Another thing that bugs me is the ‘the way you did it hurt my feelings’ line. As if it is my responsibility to make sure men’s feelings are not hurt. Not just in our general interactions, but even when I am giving them criticism. Memo to men: sometimes hearing criticism will cause you to feel bad about yourself. That is not my problem. The implication that I should not give criticism because it makes you feel bad (or that the way I gave the criticism hurt your feelings) is outrageous. Especially because – hello? – why do you think I’m giving you criticism in the first place? Because I think it’s fucking fun? “Oh, I hurt your feelings? How do you think I felt 10 minutes ago when you did XYZ patriarchal things, which is the REASON I had to talk to you in the first place??”. Way to privilege your feelings over the woman’s. Telling women that the way we brought things up hurt your feelings or was “ineffective” is just another way women are silenced into not saying anything.
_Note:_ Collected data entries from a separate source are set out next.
Relaxed structures from a DFT study of an adlayer of atomic P on Si-terminated tetragonal MoSi2(112)

They can include metastable forms and reference structures, such as a clean host or a free molecule. Learned potentials proposed many of the starting structures, and made any amorphous part.

A slab (Mo24P9Si60), relaxed in rev-vdW-DF2 with the first 48 atoms held:
93
Lattice="12.8556 0 0 -3.222 9.6417 0 0 0 25" pbc="T T F"
Si 3.178 3.18 6
Si 9.606 3.18 6
Si -0.039 6.394 6
Si 6.389 6.394 6
Si 3.172 9.608 6
Si 9.6 9.608 6
Si 5.609 2.397 6.673
Si 12.036 2.397 6.673
Si 2.392 5.611 6.673
Si 8.82 5.611 6.673
Si -0.825 8.825 6.673
Si 5.603 8.825 6.673
Mo 1.581 1.583 7.321
Mo 8.009 1.583 7.321
Mo 4.793 4.797 7.321
Mo 11.22 4.797 7.321
Mo 1.576 8.011 7.321
Mo 8.004 8.011 7.321
Si 3.982 0.769 7.968
Si 10.41 0.769 7.968
Si 0.765 3.983 7.968
Si 7.193 3.983 7.968
Si 3.977 7.197 7.968
Si 10.404 7.197 7.968
Si 3.196 3.199 8.641
Si 9.624 3.199 8.641
Si -0.02 6.413 8.641
Si 6.407 6.413 8.641
Si 3.191 9.627 8.641
Si 9.619 9.627 8.641
Mo 5.597 2.385 9.289
Mo 12.024 2.385 9.289
Mo 2.38 5.599 9.289
Mo 8.808 5.599 9.289
Mo -0.836 8.813 9.289
Mo 5.591 8.813 9.289
Si 1.57 1.571 9.937
Si 7.997 1.571 9.937
Si 4.781 4.785 9.937
Si 11.209 4.785 9.937
Si 1.564 7.999 9.937
Si 7.992 7.999 9.937
Si 4 0.787 10.609
Si 10.428 0.787 10.609
Si 0.784 4.001 10.609
Si 7.212 4.001 10.609
Si 3.995 7.215 10.609
Si 10.423 7.215 10.609
Mo 9.627 3.208 11.217
Mo 3.182 3.196 11.291
Mo -0.015 6.42 11.304
Mo 6.407 6.395 11.33
Mo 3.189 9.617 11.33
Mo 9.633 9.626 11.318
Si 12.028 2.414 11.836
Si 5.591 2.38 11.919
Si 2.396 5.62 11.928
Si -0.833 8.829 11.9
Si 5.603 8.823 11.935
Si 8.803 5.539 11.979
Si 8.06 1.614 12.436
Si 11.223 4.844 12.513
Si 1.596 7.981 12.614
Si 8.034 8.022 12.585
Si 1.553 1.619 12.657
Si 4.78 4.762 12.666
Mo 10.428 0.871 13.095
Mo 0.759 3.988 13.15
Mo 4.016 0.758 13.233
Mo 4.062 7.208 13.236
Mo 10.401 7.212 13.184
Mo 7.246 3.895 13.26
Si 6.388 0.117 13.881
Si 12.573 0.078 13.921
Si 3.002 3.295 13.912
Si -0.232 6.506 13.942
Si 6.419 6.502 13.963
Si 11.802 2.775 14.319
Si 9.26 2.664 14.37
Si -0.92 9.019 14.45
Si 5.409 2.75 14.538
Si 2.527 5.544 14.548
Si 6.115 8.783 14.496
Si 9.331 5.443 14.642
P 1.123 8.326 14.938
P 7.314 1.823 15.198
P 0.536 5.163 15.506
P 7.305 5.201 15.549
P 3.645 1.981 15.583
P 4.369 6.287 15.635
P -2.721 8.49 15.564
P 4.147 8.49 15.663
P 10.44 3.799 15.885

A slab (Mo24P12Si60), relaxed in rev-vdW-DF2 with the first 48 atoms held:
96
Lattice="12.8556 0 0 -3.222 9.6417 0 0 0 25" pbc="T T F"
Si 3.178 3.18 6
Si 9.606 3.18 6
Si -0.039 6.394 6
Si 6.389 6.394 6
Si 3.172 9.608 6
Si 9.6 9.608 6
Si 5.609 2.397 6.673
Si 12.036 2.397 6.673
Si 2.392 5.611 6.673
Si 8.82 5.611 6.673
Si -0.825 8.825 6.673
Si 5.603 8.825 6.673
Mo 1.581 1.583 7.321
Mo 8.009 1.583 7.321
Mo 4.793 4.797 7.321
Mo 11.22 4.797 7.321
Mo 1.576 8.011 7.321
Mo 8.004 8.011 7.321
Si 3.982 0.769 7.968
Si 10.41 0.769 7.968
Si 0.765 3.983 7.968
Si 7.193 3.983 7.968
Si 3.977 7.197 7.968
Si 10.404 7.197 7.968
Si 3.196 3.199 8.641
Si 9.624 3.199 8.641
Si -0.02 6.413 8.641
Si 6.407 6.413 8.641
Si 3.191 9.627 8.641
Si 9.619 9.627 8.641
Mo 5.597 2.385 9.289
Mo 12.024 2.385 9.289
Mo 2.38 5.599 9.289
Mo 8.808 5.599 9.289
Mo -0.836 8.813 9.289
Mo 5.591 8.813 9.289
Si 1.57 1.571 9.937
Si 7.997 1.571 9.937
Si 4.781 4.785 9.937
Si 11.209 4.785 9.937
Si 1.564 7.999 9.937
Si 7.992 7.999 9.937
Si 4 0.787 10.609
Si 10.428 0.787 10.609
Si 0.784 4.001 10.609
Si 7.212 4.001 10.609
Si 3.995 7.215 10.609
Si 10.423 7.215 10.609
Mo 6.382 6.417 11.241
Mo 9.611 9.62 11.197
Mo 3.207 3.22 11.296
Mo 9.635 3.194 11.331
Mo -0.023 6.425 11.304
Mo 3.202 9.601 11.355
Si 12.048 2.347 11.884
Si 2.403 5.595 11.899
Si 8.813 5.638 11.937
Si 5.607 8.802 11.88
Si 5.599 2.413 11.995
Si -0.887 8.841 11.994
Si 1.587 1.586 12.468
Si 8.068 8.04 12.533
Si 8.018 1.637 12.593
Si 4.836 4.778 12.596
Si 11.188 4.868 12.616
Si 1.541 8.054 12.605
Mo 3.919 0.826 13.136
Mo 0.774 4.007 13.111
Mo 7.209 4.073 13.105
Mo 10.478 0.752 13.182
Mo 10.349 7.267 13.212
Mo 3.982 7.179 13.307
Si 6.469 6.323 13.805
Si 0.031 6.313 13.913
Si 2.962 2.93 13.956
Si 9.896 3.111 13.966
Si 3.337 9.594 13.987
Si -0.407 2.018 14.395
Si 2.421 5.463 14.48
Si 5.969 8.663 14.477
Si -1.049 9.277 14.607
Si 8.69 6.112 14.76
Si 8.959 8.98 14.778
P 8.52 1.133 14.878
P 1.875 7.619 14.934
P -1.019 4.079 15.03
Si 6.129 3.177 15.096
P 5.21 1.073 15.398
P 8.46 3.939 15.501
P -1.249 7.204 15.51
P 5.057 6.409 15.613
P 0.689 0.793 15.924
P 3.035 3.935 15.999
P 8.313 7.541 16.518
P 5.083 4.489 16.687
P 6.129 8.019 16.682

A slab (Mo24P12Si60), relaxed in rev-vdW-DF2 with the first 48 atoms held:
96
Lattice="12.8556 0 0 -3.222 9.6417 0 0 0 25" pbc="T T F"
Si 3.178 3.18 6
Si 9.606 3.18 6
Si -0.039 6.394 6
Si 6.389 6.394 6
Si 3.172 9.608 6
Si 9.6 9.608 6
Si 5.609 2.397 6.673
Si 12.036 2.397 6.673
Si 2.392 5.611 6.673
Si 8.82 5.611 6.673
Si -0.825 8.825 6.673
Si 5.603 8.825 6.673
Mo 1.581 1.583 7.321
Mo 8.009 1.583 7.321
Mo 4.793 4.797 7.321
Mo 11.22 4.797 7.321
Mo 1.576 8.011 7.321
Mo 8.004 8.011 7.321
Si 3.982 0.769 7.968
Si 10.41 0.769 7.968
Si 0.765 3.983 7.968
Si 7.193 3.983 7.968
Si 3.977 7.197 7.968
Si 10.404 7.197 7.968
Si 3.196 3.199 8.641
Si 9.624 3.199 8.641
Si -0.02 6.413 8.641
Si 6.407 6.413 8.641
Si 3.191 9.627 8.641
Si 9.619 9.627 8.641
Mo 5.597 2.385 9.289
Mo 12.024 2.385 9.289
Mo 2.38 5.599 9.289
Mo 8.808 5.599 9.289
Mo -0.836 8.813 9.289
Mo 5.591 8.813 9.289
Si 1.57 1.571 9.937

And finally, why the hell do men think they have a right to never have their feelings hurt in the first place? (Let’s not even get into how most of them don’t want to acknowledge or talk about their feelings until suddenly -gasp!- I hurt them!) I think I know the answer to this one: privilege. People with privilege are accustomed to being comfortable, and feel entitled to feel comfortable all the time. They become angry when something, or someone, disrupts that spell of comfort. It scares them, and they want to push it away and/or avoid it rather than allow the feelings of discomfort to sit or to work through them. (If they actually did the work to push through these feelings, they may find that the discomfort was actually productive and allowed them to grow.) They mistake feeling uncomfortable for feeling unsafe. And rather than blame the oppressive systems that have allowed them to feel so comfortable all their lives while women bared the brunt of patriarchal oppression, they blame the women who point out the behavior.

https://i2.wp.com/www.jackyfleming.co.uk/postcards/temper.gif
image by jacky fleming

This is why I am so fed up with hearing that I didn’t call someone out the way they think I have should have. Maybe if they focused their attention on not being patriarchal, instead of critiquing my technique, I wouldn’t have to call them out in the first place.